Many of those who have enjoyed successful careers have a tough time with retirement. All the sudden they have huge blocks of free time without a strong purpose to guide us.
Nanci Hellmich of USA Today offers several strategies to make a smooth transition into retirement.
- Take advantage of what may be your best chance to spend as much time as possible doing what you really want, psychologist Mary Languirand, co-author of "How to Age in Place," told Hellmich. "Some people know exactly what they want to do, and where, and with whom. Others — often those who had to devote a lot of time and effort to responsibilities and duties that didn't necessarily make them happy — need time and 'permission' to break old habits and create new patterns."
- Get your finances in order, socialize and pay attention to your health. Without good health it's hard to enjoy anything.
Among the toughest parts of retirement is "missing the day-to-day social connections with colleagues, getting used to a new and different routine and finding ways to give meaning and purpose in their days," Hellmich noted.
As for finances, what's preventing us from doing the right thing when it comes to saving for retirement?
A "big one is certainly the illusion of time," Scott Thoma, investment strategist for Edward Jones, told
Fox Business Network. In other words, we think we have more time than we actually do to build a retirement kitty.

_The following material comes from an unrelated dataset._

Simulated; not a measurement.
{"formula": "CaAgBi2", "space_group": "P4/nmm", "property": "relaxed structure and formation energy", "method": {"name": "r²SCAN+rVV10", "program": "our DFT code", "known_error": "On compounds with a large volume per atom in our tests, it missed measured formation enthalpies by 0.06 eV per atom and volumes by 1.7% on average. Its competing phases and elements may have used any of our builds. Put on one zero, their energies agreed within 0.13 meV per atom in nine of ten, but about one magnetic run in fifty ended in another state."}, "notes": ["A learned potential took the relaxation's first steps, and DFT finished it. No distortion of lower symmetry was looked for, except any that an order of spins or orbitals brings, so the crystal may be unstable against one.", "The values with spin–orbit coupling rest on a further run, with no atom moved. All the others leave it out. In our tests on six compounds, our DFT code and VASP differed by 0.01 eV per atom on average in the coupling's effect on the formation energy.", "The hull is built from a list of measured and predicted phases of these elements, in the same method. Most of those were relaxed by a learned potential and then loosely by DFT, which in a few left the potential's cell as it was.", "In our tests the cohesive energies of 22 transition metals missed by 0.4 eV per atom on average, and a compound carries its elements' errors in proportion.", "Without spin–orbit coupling, which lowers free atoms of Tl, Pb, Bi and Po, the cohesive energy is too high.", "The states at the Fermi level are averaged over about 0.1 eV.", "A label such as Bi1 counts that element's sites, in the structure's order.", "The formation energy is relative to fcc Ca, fcc Ag and rhombohedral Bi.", "Our list of phases has no other structure of this formula, so none was compared."], "values": {"formation_energy_eV_per_atom": -0.444, "energy_above_hull_meV_per_atom": 43, "cohesive_energy_eV_per_atom": 3.06, "band_gap_eV": 0.0, "states_at_fermi_level_per_eV_per_atom": 0.44, "unenhanced_sommerfeld_coefficient_mJ_per_K2_per_mol_of_atoms": 1.04, "density_g_per_cm3": 8.8, "volume_Å3_per_atom": 26.7, "magnetic_order": "none", "formation_energy_with_spin_orbit_eV_per_atom": -0.456, "band_gap_with_spin_orbit_eV": 0.0, "states_at_fermi_level_with_spin_orbit_per_eV_per_atom": 0.48, "dimensions_of_bonding": 3, "is_polar": false, "nearest_neighbours_Å": {"Ag–Bi": 2.94, "Bi–Bi": 3.25, "Ca–Bi": 3.31}, "neighbours": {"Ca": "8 Bi (4 at 3.31 and 4 at 3.47 Å) and 4 Ag at 3.35 Å [distorted cuboctahedron]", "Ag": "4 Bi at 2.94 Å, 4 Ag at 3.25 Å and 4 Ca at 3.35 Å", "Bi1": "4 Bi at 3.25 Å and 4 Ca at 3.47 Å", "Bi2": "4 Ag at 2.94 Å and 4 Ca at 3.31 Å"}, "lowest_mixture_of_other_formulas": [{"formula": "CaAgBi", "space_group": "P6_3mc", "share_of_atoms": 0.75, "formation_energy_eV_per_atom": -0.65, "structure_is_from": "the Materials Project"}, {"formula": "Bi", "share_of_atoms": 0.25}], "energy_above_that_mixture_meV_per_atom": 43}, "structure": {"origin_choice": 2, "cell": {"a": 4.603, "c": 10.08}, "sites": [["Ca", "2c", 0.25, 0.25, 0.242], ["Ag", "2a", 0.75, 0.25, 0], ["Bi", "2b", 0.75, 0.25, 0.5], ["Bi", "2c", 0.25, 0.25, 0.8179]], "relaxed_in": "r²SCAN+rVV10", "before_relaxation": {"source": "a calculated one from the Alexandria database", "space_group": "P4/nmm", "origin_choice": 2, "cell": {"a": 4.661, "c": 10.189}, "sites": [["Ca", "2c", 0.25, 0.25, 0.2381], ["Ag", "2a", 0.75, 0.25, 0], ["Bi", "2b", 0.75, 0.25, 0.5], ["Bi", "2c", 0.25, 0.25, 0.8141]]}}, "notes_on_the_results": {"notes": ["The relaxed crystal is itself among the listed phases, one from Alexandria.", "No lower state came from starting with parallel or opposed spins."]}, "run_times": {"relaxation_and_ground_state": ["The learned potential PET-MAD, first guess at the structure, which DFT may not use (8 atoms): 14 s on 4 vCPUs (AMD EPYC).", "Our DFT code, r²SCAN+rVV10 single point, 7 runs: from 6 s (8 atoms, 75 k-points, spin-polarised) to 64 s (16 atoms, 72 k-points, spin-polarised, light settings) on 4 vCPUs, summing to 2.2 min.", "Our DFT code, r²SCAN+rVV10 single point (8 atoms, 432 k-points): 3 s on one H100 GPU.", "Our DFT code, r²SCAN+rVV10 single point, 2 runs (16 atoms, 72 k-points, spin-polarised, light settings): 7 to 11 s each on 16 vCPUs (AMD EPYC).", "Our DFT code, r²SCAN+rVV10 relaxation (8 atoms, 192 k-points, 4 steps): 15 s on 4 vCPUs (Intel Xeon 6975P-C).", "Our DFT code, r²SCAN+rVV10 relaxation (8 atoms, 432 k-points, 5 steps): 4 s on one H100 GPU.", "Our DFT code, r²SCAN+rVV10 single point with band energies (8 atoms, 196 k-points, bands at 121 k-points): 24 s on 4 vCPUs (Intel Xeon 6975P-C).", "Our DFT code, r²SCAN+rVV10 single point with density of states (8 atoms, 147 k-points, 1,176-point k-mesh for the density of states): 9 s on 4 vCPUs (AMD EPYC 9R45).", "Our DFT code, r²SCAN+rVV10+SOC single point with density of states (8 atoms, 147 k-points, 1,176-point k-mesh for the density of states): 4 s on one H100 GPU.", "Together these used 18 vCPU-minutes and 11 s of an H100."]}}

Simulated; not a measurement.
{"formula": "PmRhTe", "space_group": "F-43m", "property": "relaxed structure and formation energy", "method": {"name": "r²SCAN", "program": "our DFT code", "known_error": "On compounds of trivalent lanthanides with 4f in the core in our tests, it missed measured volumes by 1.5% and five formation enthalpies by 0.1 eV per atom on average. Its competing phases and elements may have used any of our builds. Put on one zero, their energies agreed within 0.13 meV per atom in nine of ten, but about one magnetic run in fifty ended in another state."}, "notes": ["A learned potential took the relaxation's first steps, and DFT finished it. No distortion of lower symmetry was looked for, except any that an order of spins or orbitals brings, so the crystal may be unstable against one.", "The values with spin–orbit coupling rest on a further run, with no atom moved. All the others leave it out.", "The hull is built from a list of measured and predicted phases of these elements, in the same method. Most of those were relaxed by a learned potential and then loosely by DFT, which in a few left the potential's cell as it was.", "The density takes Pm's mass number as 145.", "The formation energy is relative to double hcp Pm, fcc Rh and trigonal Te.", "Our list of phases has no other structure of this formula, so none was compared.", "Pm is calculated as trivalent, with its 4f electrons held in the core, so their moment and levels are left out. Its PAW file is pslibrary's, regenerated with an added f projector that was set by agreement with VASP.", "Holding 4f in the core leaves false steps in formation energy from one lanthanide to the next. The energy above the hull mostly cancels these steps. A frozen 4f shell overstates the lanthanides' contraction. In our r²SCAN tests against measured cells, insulators' volumes were typically 2% too large with Pr or Nd and 1 to 2% too small with Dy to Tm, against 0.5% too large with Y, La or Lu.", "Promethium has no stable isotope, so this crystal is radioactive.", "Its values with spin–orbit coupling are our DFT code's without it, plus the changes that VASP finds in r²SCAN, since our DFT code can't add it with our PAW files that hold 4f electrons in the core."], "caution": "Some of these results are doubtful; see the notes after them.", "structure": {"cell": {"a": 6.608}, "sites": [["Pm", "4a", 0, 0, 0], ["Rh", "4c", 0.25, 0.25, 0.25], ["Te", "4b", 0.5, 0.5, 0.5]], "relaxed_in": "r²SCAN", "before_relaxation": {"source": "a calculated one from the Alexandria database", "space_group": "F-43m", "cell": {"a": 6.638}, "sites": [["Pm", "4a", 0, 0, 0], ["Rh", "4c", 0.25, 0.25, 0.25], ["Te", "4b", 0.5, 0.5, 0.5]]}}, "values": {"formation_energy_eV_per_atom": -1.246, "energy_above_hull_meV_per_atom": 0, "band_gap_eV": 0.93, "gap_is_direct": true, "least_direct_gap_eV": 0.93, "density_g_per_cm3": 8.64, "volume_Å3_per_atom": 24.05, "magnetic_order_without_4f_moments": "none", "formation_energy_with_spin_orbit_eV_per_atom": -1.237, "band_gap_with_spin_orbit_eV": 0.87, "least_direct_gap_with_spin_orbit_eV": 0.87, "dimensions_of_bonding": 3, "is_polar": false, "nearest_neighbours_Å": {"Pm–Rh": 2.86, "Rh–Te": 2.86}, "neighbours": {"Pm": "4 Rh at 2.86 Å and 6 Te at 3.30 Å", "Rh": "4 Te at 2.86 Å and 4 Pm at 2.86 Å [RhTe₄ tetrahedron]", "Te": "4 Rh at 2.86 Å and 6 Pm at 3.30 Å"}, "lowest_mixture_of_other_formulas": [{"formula": "Pm2Te3", "space_group": "Pnma", "share_of_atoms": 0.556, "formation_energy_eV_per_atom": -1.722, "structure_is_by_analogy": true}, {"formula": "PmRh3", "space_group": "P6_3/mmc", "share_of_atoms": 0.444, "formation_energy_eV_per_atom": -0.565, "structure_is_by_analogy": true}], "energy_above_that_mixture_meV_per_atom": -39}, "notes_on_the_results": {"notes": ["Through its 6 Te, Pm shares faces with 4 Rh, edges with 12 Pm, and corners with 6 Pm (Pm–Te–Pm 180°) and 12 Rh. Through its 4 Te, Rh shares faces with 4 Pm, and corners with 12 Pm and 12 Rh (Rh–Te–Rh 109°).", "The relaxed crystal is itself among the listed phases, one from OQMD.", "No moments survive from a start with parallel spins.", "The band gap is direct, at Γ.", "In VASP's r²SCAN, the gap with spin–orbit coupling is 0.87 eV, against 0.93 eV without it.", "Without spin–orbit coupling, a narrow gap in r²SCAN of a compound of Sb, Te, Hg or Tl can be too wide as well as too narrow."]}, "run_times": {"relaxation_and_ground_state": ["The learned potential PET-OMat, first guess at the structure, which DFT may not use (3 atoms): 16 s on 4 vCPUs (AMD EPYC).", "Our DFT code, r²SCAN single point, 2 runs (3 atoms): 7 s (8×8×8 k-mesh) and 8 s (5×5×5 k-mesh, spin-polarised) on 4 vCPUs (Intel Xeon).", "Our DFT code, r²SCAN relaxation (3 atoms, 7×7×7 k-mesh, 4 steps): 9 s on 4 vCPUs (Intel Xeon).", "Our DFT code, r²SCAN single point with band energies, 2 runs (3 atoms, 7×7×7 k-mesh): 7 s (bands at 8 k-points) and 12 s (bands at 72 k-points) on 4 vCPUs (Intel Xeon)."]}}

"Many also don't understand how little steps can make a big difference," he said. "For example, the average tax refund is about $3,000 a year. Investing this, every year over 30 years with a 7 percent return, could be $300,000 over 30 years."

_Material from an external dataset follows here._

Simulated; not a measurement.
{"formula": "La5PTe5", "space_group": "C2/m", "property": "optical response and colour of a metal", "method": {"name": "r²SCAN+rVV10", "program": "dft", "known_error": "In our tests on 21 metals, its reflectance near 633 nm missed the measured one by 4 percentage points in the median, but by 19 to 28 in copper, TiN and AuAl₂, and in an earlier test by 38 in VN."}, "notes": ["The spectrum is that of independent particles, without local fields or spin–orbit coupling. The free electrons' damping isn't calculated, but taken as 0.1 eV. The transitions between bands are smeared by 0.1 eV, and their lifetimes, which would smooth peaks and dips, are left out.", "A reflectance is a flat surface's at normal incidence, and the colour is that of its mirror reflection in daylight. They and ε are means over polarisations. The film is free-standing and has that mean ε, and the sunlight is AM1.5G. The sphere is far smaller than the wavelength, and a value for a range is a mean over photon energy.", "r²SCAN+rVV10 misplaces the f levels of La, so the transitions from or to them are unreliable.", "The lowest plasmon is taken as the first energy at which ε₁ rises through zero with an ε₂ under 2, or under 5 if that zero is sharp. The strongest peak of energy loss can lie far higher."], "structure": {"cell": {"a": 14.299, "b": 6.378, "c": 8.958, "beta": 108.67}, "sites": [["La", "2a", 0, 0, 0], ["La", "4i", 0.3437, 0, 0.682], ["La", "4i", 0.3446, 0, 0.1598], ["P", "2b", 0, 0.5, 0], ["Te", "2d", 0, 0.5, 0.5], ["Te", "4i", 0.1638, 0, 0.8253], ["Te", "4i", 0.1714, 0, 0.3356]], "relaxed_in": "r²SCAN+rVV10", "starting_structure": "a calculated one from the Alexandria database"}, "values": {"unscreened_plasma_energy_of_free_electrons_eV": 2.93, "least_unscreened_plasma_energy_over_polarisations_eV": 2.57, "polarisation_of_plasmon_and_onset": "in the direction in which the crystal conducts best", "lowest_plasmon_eV": 1.16, "interband_onset_eV": null, "width_of_clear_window_above_plasmon_eV": 0.67, "reflectance_percent": {"450 nm": 29, "550 nm": 25, "633 nm": 24, "650 nm": 22}, "permittivity_at_633_nm": {"ε1": 7.9, "ε2": 2.0}, "interband_ε2": {"0.5 eV": 2.8, "0.75 eV": 5.7, "1 eV": 4.2, "1.25 eV": 1.7, "1.5 eV": 0.9, "2 eV": 2.3, "3 eV": 5.5, "5 eV": 8.2}, "colour_CIELAB": {"L*": 58, "a*": 0, "b*": -4, "C*": 4}, "sunlight_absorbed_by_an_opaque_piece_percent": 71, "daylight_through_a_10_nm_film_percent": 64, "width_of_hyperbolic_range_eV": 0.0, "absorption_of_a_small_sphere_in_water_um2_per_um3": {"400 to 700 nm": 6.7, "700 to 1350 nm": 11}, "mean_interband_ε2_from_800_to_2500_nm": 3.2}, "ground_state": {"method": "r²SCAN+rVV10", "program": "dft", "energy_above_hull_meV_per_atom": 49, "magnetic_order": "none"}, "notes_on_the_results": {"notes": ["The free electrons' plasma energy is 2.93 eV (3.3 along b, 2.9 at 52° from c and 2.6 at 33° from a). The plasmon is given for light polarised in the direction in which the crystal conducts best. With the transitions between bands, the lowest plasmon lies at 1.16 eV, where that polarisation's ε₁ rises through zero and ε₂, with the free electrons' part, is 1.1.", "Up to 8 eV, the mean ε₂ of the transitions between bands has local peaks of 5.6 at 0.8 eV, 9.0 at 4.0 eV and 8.5 at 6.0 eV. For light polarised in the direction in which the crystal conducts best, the ε₂ of the transitions between bands is already over 1 at 0.3 eV, the lowest energy that is looked at, so no onset is given. But it falls under 1 higher up. Counting only energies below 5 eV, it stays there longest from 0.86 eV, and that stretch ends at 1.83 eV. It stays under 1 from the plasmon up to 1.83 eV, which is a clear window of 0.67 eV.", "Between 0.5 and 5 eV, a small sphere of it in water absorbs with its most prominent peak at 1.00 eV, where its cross-section for each volume is 32 μm² per μm³ and ε is −3.2 + 1.6i for the polarisation that absorbs most. By 5 eV that cross-section has risen further, to 42. The sphere's plasmon needs ε₁ near −3.5 and a small ε₂.", "From 1.10 eV to 1.26 eV, ε₁ is negative for one polarisation and positive for another, and that is the widest of several such stretches. But to count as hyperbolic it has to be larger in size than ε₂ in both, and no such range is 0.05 eV wide. Within that stretch it comes nearest at 1.16 eV, where ε is −1.8 + 4.9i at 36° from a and 0.88 + 2.4i at 54° from c."]}, "run_times": {"this_property": ["r²SCAN+rVV10 single point with independent-particle optics (11 atoms, 200 k-points, 100-point k-mesh for the optics, 235 bands, k·p interpolation between the k-points): 98 s on 16 vCPUs (AMD EPYC)."]}}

Inertia also is an obstacle. "Just a problem with getting started," Thoma added. "This is why steps such as auto-enrollment in employer-savings plans is important, automatically building a habit of savings."
Even if you are in the midst of paying off debt, "at least contribute enough to achieve the company match," and then worry about debt, Thoma advised.
He's referring to 401(k) plans. We are repeatedly advised by retirement experts to max out contributions to those plans. But many of us work at companies that don't have them, or we don't even work for a company full-time, freelancing instead.